The decision to move the iconic surf instructors away from the beach could put an end to a 100-year tradition that gave birth to surfing as a sport and pastime.

Dive Oahu is taking over two surf concession stands - Star Beachboys and Hawaiian Oceans - and will introduce uniforms and electronic filing systems in the business activity.

The new contractor says that those conditions are part of the contract that the city drew up, but the beach boys are not happy with the decision, and some say they will not work in the new concession.

"Whether we stay or we have to go, I'm here to support the beach boys. I'm one of them myself. A big concern that we have is what's going to happen with them because they will refuse to work for the new company," said Aaron Rutledge, owner of Star Beachboys.
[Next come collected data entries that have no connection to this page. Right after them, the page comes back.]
Relaxed surfaces of Rb3ScAs2 (Ibam)

Miller indices refer to the conventional cell with roughly a = 8.3 Å, b = 15.5 Å, c = 7.0 Å. A slab's termination, or an adsorbate's site, needn't be the most stable one. Unless it was free, the lattice is the bulk crystal's, which may come from another functional.

A (010) slab (8 As, 12 Rb and 4 Sc atoms), relaxed in r2SCAN:
24
Lattice="7.0237 0 0 0 8.28 0 0 0 29.3097" pbc="T T F"
Rb 3.512 2.482 7.988
Rb 0 5.798 7.988
As 0 2.673 9.41
As 3.512 5.607 9.41
Rb 1.756 0 10.789
Rb 5.268 0 10.789
Sc 1.756 4.14 10.828
Sc 5.268 4.14 10.828
As 3.512 2.644 12.215
As 0 5.636 12.215
Rb 0 2.404 13.68
Rb 3.512 5.876 13.68
Rb 3.512 1.736 15.63
Rb 0 6.544 15.63
As 0 1.496 17.095
As 3.512 6.784 17.095
Sc 1.756 0 18.481
Sc 5.268 0 18.481
Rb 1.756 4.14 18.521
Rb 5.268 4.14 18.521
As 3.512 1.467 19.9
As 0 6.813 19.9
Rb 0 1.658 21.322
Rb 3.512 6.622 21.322

A (110) slab (8 As, 12 Rb and 4 Sc atoms), relaxed in r2SCAN:
24
Lattice="7.0237 0 0 3.5118 8.7236 0 0 0 30.4764" pbc="T T F"
Rb 8.466 6.536 8.271
Rb 7.162 1.217 8.731
As 3.538 0.453 9.624
As 3.485 6.78 10.919
Rb 3.481 3.32 11.538
Rb 6.867 5.356 11.584
Sc 5.287 8.67 11.584
Sc 8.77 8.705 11.619
As 7.048 1.916 12.18
As 7.009 8.182 13.592
Rb 3.493 6.986 14.441
Rb 1.755 1.966 15.236
Rb 5.269 1.964 15.24
Rb 7.042 5.667 16.035
As 3.526 4.471 16.884
As 6.999 2.013 18.296
Rb 3.542 0.609 18.938
Sc 1.766 3.948 18.857
Sc 5.249 3.983 18.893
Rb 3.669 7.297 18.893
As 7.05 5.873 19.557
As 3.486 3.477 20.853
Rb 6.885 2.713 21.745
Rb 9.093 6.117 22.205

Tourists, Beach Boys and Surfing

Duke Kahanamoku was one of the first Waikiki beach boys. Back in the early 1900s, he pioneered the practice of taking tourists into the surf to experience wave riding.

The growth of tourism in Hawaii is profoundly connected with the introduction of surfing to foreigners. But the Waikiki beach boys did much more than merely giving surf lessons and renting surfboards.

As full-time lifeguards, they saved hundreds of lives and shared the Hawaiian sailing tradition with the visitors, for example, by taking tourists on outrigger canoe rides and tours.

"The wages these guys are proposing to pay is equivalent to 1960 working in the Dole Plantation," adds Thomas Copp, a legendary member of the Palekaiko Beach Boys Club.

Da Hui have already shown their solidarity with the Waikiki beach boys. They feel insulted by Dive Oahu and the local authorities.

"We will fight to save their beach stands and our Hawaiian culture of teaching surf lessons and sharing aloha. Surfing started here, and now one haole come in with zero experience," the surf group stated.

"All kanakas stand for what our kupuna have done. We need to teach our keikis our surfing culture. Ku'i Kalo and hula are not lost."